Integration of Bi nanoparticles with brown TiO₂ co-modified by Bi₂Fe₄O₉ and BiFeO₃: Double S-scheme photocatalysts towards degradation of pollutants

Recently, plasmonic photocatalysts fabricated using non-noble element of Bi have presented promising performances to tackle environmental and energy issues. Herein, we integrated Bi nanoparticles with brown TiO₂ (denoted as T_OX) co-modified by Bi₂Fe₄O₉/BiFeO₃ components to fabricate double S-scheme plasmonic photocatalysts through a one-pot hydrothermal route. The results showed that the optimum T_OX/Bi₂Fe₄O₉/BiFeO₃/Bi photocatalyst decomposed tetracycline about 36.1, 7.05, and 5.13 times superior than T_OX, Bi₂Fe₄O₉/BiFeO₃, and T_OX/Bi₂Fe₄O₉/BiFeO₃ samples, respectively.
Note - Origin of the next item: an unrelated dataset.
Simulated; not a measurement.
{"material": "amorphous Hf₇₀Ta₁₆Si₁₄ oxide", "family": "amorphous high-κ oxides", "design": {"base": "Hf", "second": "Si", "second_percent": 14, "third": "Ta", "third_percent": 16, "fourth": null, "fourth_percent": 0, "nitrogen": 0}, "nominal_atomic_percent": {"Hf": 22.73, "O": 67.53, "Si": 4.55, "Ta": 5.19}, "method": "One cell of this glass, which learned potentials quenched from the melt and DFT then relaxed. One cell's values scatter about the glass's. Springs kept the hot anions from pairing. So fast a quench leaves more disorder than a real glass has, and the composition may really crystallise or unmix. VASP then calculated the cells in r²SCAN+rVV10 at one k-point, without spin. A learned potential proposes how the ions follow a strain or a field, and directions in which it slides are pinned. That can leave one cell's modulus a fifth too high. The moduli are Voigt's averages, an upper bound. Neighbours are counted within 1.32 times the cation's usual distance to its three nearest anions, and their means are over the cations. The mean bond length averages each kind of bond's median. The formation energy is from the elements' crystals and molecules, with no correction. The electrons' responses are plain r²SCAN's. The spectrum is of independent electrons on a finer mesh, with the empty bands raised by HSE06's shift. Tauc's line is fitted where α is 30,000 to 200,000 per cm, and no gap is given where it ends well below the cells' lowest transitions. The index is at 633 nm, from ε∞ in a finite field, with that spectrum's dispersion.", "check_against_measurements": {"summary": "Against measurements on dense films and bulk glasses of oxides and oxynitrides, this method's mean error, and its root-mean-square error in a change, were: density 1% low and 5% (45 cases); Young's modulus 18% low and 21% (29 cases); index 1% high and 3% (34 cases); dielectric constant κ 3% low and 37% (76 cases); Tauc gap 13% low and 23% (31 cases, and 1 with no value). Over amorphous materials of all sorts, they were 1% high and 2% for 50 bond lengths, and 1% high and 13% for 53 coordination numbers. No formation energy or thermal conductivity was compared.", "properties": {"density": {"bar": "met", "least_change_taken_as_resolved": "12%"}, "Young's modulus": {"bar": "missed, with an error in a change of 21% (23% among films), against a bar of 11% and 64% for predicting no change", "least_change_taken_as_resolved": "26%"}, "refractive index": {"bar": "missed, with an error in a change of 4.1% among films, against a bar of 3.5% and 19% for predicting no change", "least_change_taken_as_resolved": "7%"}, "dielectric constant κ": {"bar": "missed, with an error in a change of 37% (45% among films), against a bar of 15% and 90% for predicting no change", "least_change_taken_as_resolved": "57%"}, "Tauc gap": {"bar": "missed, with an error in a change of 23%, against a bar of 9% and 39% for predicting no change", "least_change_taken_as_resolved": "26%"}, "mean bond length": {"bar": "missed, with an error in a change of 2.7% among films, against a bar of 2% and 22% for predicting no change", "least_change_taken_as_resolved": "4%"}, "mean coordination number": {"bar": "missed, with an error in a change of 13% (15% among films), against a bar of 10% and 69% for predicting no change", "least_change_taken_as_resolved": "17%"}}}, "atoms_in_the_cell": {"Hf": 22, "O": 67, "Si": 4, "Ta": 6}, "density_g_per_cm3": 8.357, "youngs_modulus_gpa": 142.752, "mean_coordination": 6.125, "mean_bond_length_angstrom": 2.049, "formation_energy_ev_per_atom": -3.475, "static_dielectric_constant": 15.929, "refractive_index": 2.045, "tauc_gap_ev": 4.872, "bulk_modulus_gpa": 124.888, "shear_modulus_gpa": 54.506, "electronic_dielectric_constant": 4.054, "hse06_gap_between_levels_at_gamma_ev": 4.838, "failures": [], "structure_from_the_learned_potential": {"cubic_cell_side_angstrom": 10.761, "positions_angstrom": {"Hf": [[2.526, 7.05, 0.444], [2.557, 9.225, 8.142], [3.771, 10.742, 0.296], [0.688, 3.311, 7.022], [4.629, 1.814, 8.786], [8.271, 6.891, 10.573], [0.987, 5.777, 5.029], [1.434, 3.02, 3.163], [9.412, 9.284, 8.377], [2.874, 5.826, 8.074], [6.345, 7.458, 7.569], [8.626, 9.556, 1.263], [0.484, 4.324, 10.289], [9.276, 1.98, 1.552], [7.861, 1.82, 7.406], [3.843, 5.495, 3.425], [3.929, 8.366, 5.114], [1.408, 10.355, 2.433], [3.471, 3.807, 0.766], [9.233, 5.436, 7.882], [0.302, 0.901, 9.759], [6.248, 3.589, 4.599]], "O": [[2.536, 5.078, 10.045], [4.841, 7.484, 3.182], [9.24, 0.591, 8.414], [2.161, 4.849, 6.472], [1.746, 8.257, 1.905], [5.513, 10.084, 4.569], [6.578, 3.242, 6.578], [6.396, 6.568, 0.937], [4.846, 4.821, 4.997], [1.621, 10.637, 0.351], [1.216, 1.393, 6.676], [0.699, 9.956, 8.664], [0.396, 7.836, 4.363], [8.847, 9.32, 4.757], [1.74, 5.105, 3.284], [0.616, 10.367, 4.781], [8.431, 5.162, 1.503], [4.852, 8.893, 8.269], [7.839, 0.935, 5.578], [2.961, 7.586, 6.92], [0.595, 3.58, 4.986], [10.366, 9.361, 2.4], [7.138, 8.967, 2.755], [2.812, 10.051, 6.232], [3.98, 2.003, 10.679], [3.443, 3.448, 2.776], [2.266, 7.529, 9.279], [7.167, 5.549, 7.177], [0.614, 4.936, 8.334], [3.275, 0.192, 8.953], [8.379, 7.317, 8.399], [1.164, 2.552, 9.002], [6.612, 2.591, 8.936], [5.629, 1.81, 3.871], [4.063, 8.582, 0.52], [7.072, 8.763, 0.196], [10.014, 2.72, 10.602], [7.428, 2.735, 1.165], [9.507, 8.647, 10.254], [8.19, 0.499, 2.687], [0.35, 1.307, 2.563], [4.939, 6.109, 8.33], [5.713, 7.774, 5.824], [4.234, 3.642, 8.051], [5.621, 0.101, 9.924], [2.613, 1.376, 4.461], [10.164, 5.874, 6.269], [7.335, 5.137, 9.686], [2.815, 6.824, 4.581], [10.379, 8.72, 6.713], [3.045, 0.9, 2.026], [5.162, 10.411, 1.899], [10.093, 3.546, 2.591], [8.018, 4.282, 4.046], [0.689, 6.21, 0.968], [9.068, 7.514, 1.611], [5.73, 4.472, 2.528], [5.765, 0.652, 7.48], [10.032, 5.937, 3.501], [7.28, 9.431, 8.051], [3.716, 5.802, 1.392], [9.743, 5.672, 9.907], [9.551, 0.351, 0.376], [9.339, 3.31, 7.424], [1.542, 3.387, 1.054], [5.229, 4.213, 10.436], [3.086, 9.707, 3.691]], "Si": [[1.835, 0.441, 5.57], [5.882, 10.135, 8.499], [9.081, 4.755, 2.956], [10.413, 9.057, 5.163]], "Ta": [[7.423, 10.451, 4.221], [6.663, 4.42, 0.928], [0.032, 7.387, 2.362], [4.331, 0.498, 3.429], [6.059, 4.411, 8.312], [5.701, 8.224, 1.648]]}}, "structure_relaxed_by_dft": {"cubic_cell_side_angstrom": 10.718, "positions_angstrom": {"Hf": [[2.525, 7.012, 0.443], [2.533, 9.146, 8.108], [3.752, 10.713, 0.292], [0.682, 3.312, 6.981], [4.539, 1.812, 8.704], [8.23, 6.862, 10.543], [0.999, 5.767, 5.002], [1.436, 2.988, 3.155], [9.372, 9.25, 8.362], [2.86, 5.758, 8.038], [6.32, 7.437, 7.532], [8.589, 9.532, 1.26], [0.501, 4.319, 10.268], [9.264, 1.966, 1.536], [7.842, 1.831, 7.406], [3.849, 5.463, 3.431], [3.923, 8.339, 5.084], [1.399, 10.301, 2.416], [3.475, 3.782, 0.773], [9.207, 5.429, 7.862], [0.322, 0.909, 9.694], [6.242, 3.56, 4.569]], "O": [[2.543, 5.052, 10.027], [4.822, 7.455, 3.174], [9.214, 0.603, 8.4], [2.156, 4.804, 6.417], [1.731, 8.233, 1.876], [5.445, 10.033, 4.565], [6.556, 3.239, 6.553], [6.37, 6.534, 0.937], [4.834, 4.78, 5.012], [1.624, 10.6, 0.341], [1.184, 1.374, 6.688], [0.68, 9.882, 8.647], [0.384, 7.825, 4.337], [8.779, 9.315, 4.718], [1.761, 5.057, 3.274], [0.591, 10.343, 4.756], [8.401, 5.135, 1.507], [4.807, 8.849, 8.223], [7.839, 0.941, 5.593], [2.944, 7.515, 6.876], [0.567, 3.551, 4.961], [10.312, 9.329, 2.393], [7.095, 8.969, 2.741], [2.78, 9.986, 6.207], [3.955, 1.998, 10.612], [3.467, 3.387, 2.79], [2.245, 7.468, 9.236], [7.146, 5.541, 7.148], [0.645, 4.945, 8.305], [3.222, 0.179, 8.907], [8.347, 7.303, 8.378], [1.207, 2.576, 8.97], [6.536, 2.573, 8.894], [5.75, 1.713, 3.871], [4.043, 8.545, 0.499], [7.028, 8.738, 0.182], [9.989, 2.711, 10.531], [7.405, 2.701, 1.147], [9.474, 8.605, 10.24], [8.181, 0.523, 2.67], [0.346, 1.293, 2.558], [4.924, 6.103, 8.309], [5.706, 7.733, 5.781], [4.173, 3.668, 8.001], [5.575, 0.122, 9.86], [2.612, 1.372, 4.48], [10.145, 5.858, 6.25], [7.324, 5.094, 9.646], [2.798, 6.811, 4.536], [10.315, 8.689, 6.683], [3.015, 0.916, 2.023], [5.124, 10.371, 1.894], [10.082, 3.538, 2.553], [8.019, 4.24, 4.055], [0.692, 6.161, 0.969], [8.998, 7.483, 1.629], [5.725, 4.429, 2.535], [5.675, 0.653, 7.407], [10.015, 5.908, 3.494], [7.241, 9.416, 8.0], [3.707, 5.772, 1.406], [9.711, 5.652, 9.877], [9.556, 0.343, 0.369], [9.298, 3.317, 7.42], [1.553, 3.356, 1.063], [5.204, 4.216, 10.384], [3.059, 9.68, 3.664]], "Si": [[1.804, 0.431, 5.569], [5.83, 10.104, 8.439], [9.064, 4.727, 2.953], [10.334, 9.036, 5.131]], "Ta": [[7.352, 10.472, 4.199], [6.653, 4.388, 0.913], [0.017, 7.359, 2.348], [4.295, 0.523, 3.425], [6.026, 4.402, 8.272], [5.676, 8.202, 1.629]]}}, "run_times": ["melt and quench on the learned potential PET-MAD-S 1.6 (with VASP's single points, to correct its pressure), 6 runs (98 to 102 atoms): 5,696 to 6,839 s each on 4 vCPUs (AMD EPYC).", "r²SCAN+rVV10 relaxation in VASP, 6 runs (98 to 102 atoms): 456 to 976 s each on 16 vCPUs (AMD EPYC).", "r²SCAN response to a field in VASP, 4 runs (98 to 102 atoms): 1,357 to 2,882 s each on 16 vCPUs (AMD EPYC, Intel Xeon).", "r²SCAN+rVV10 force constants in VASP, 4 runs (98 to 102 atoms): 730 to 1,311 s each on 16 vCPUs (AMD EPYC).", "r²SCAN+rVV10 elastic constants in VASP, 6 runs (98 to 102 atoms): 791 to 1,374 s each on 16 vCPUs (AMD EPYC, Intel Xeon).", "HSE06 levels in VASP, 4 runs (98 to 102 atoms): 149 to 263 s each on 16 vCPUs (AMD EPYC, Intel Xeon).", "r²SCAN optical spectrum in VASP, 4 runs (98 to 102 atoms): 424 to 789 s each on 16 vCPUs (AMD EPYC, Intel Xeon)."]}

More importantly, the resulting plasmonic photocatalyst exhibited superior photodegradation activities against the removal of other antibiotics such as azithromycin and amoxicillin, and dyes such as methylene blue, malachite green, and rhodamine B upon visible light. The extraordinary performance of rationally designed plasmonic photocatalyst was devoted to more harnessing of visible light and boosting charge segregation among the components facilitated by double S-scheme heterojunctions. The scavenging studies exhibited the formation of ^•OH, ^•O₂⁻, and h⁺ reactive species over T_OX/Bi₂Fe₄O₉/BiFeO₃/Bi nanocomposite under visible light. Considering the high stability, facile fabrication procedure, excellent biocompatibility, and impressive performance of T_OX/Bi₂Fe₄O₉/BiFeO₃/Bi photocatalyst in destroying a wide range of contaminants in water, it is inferred that other impressive plasmonic photocatalysts-based on Bi can be designed and developed for effectively addressing the environmental issues upon visible light.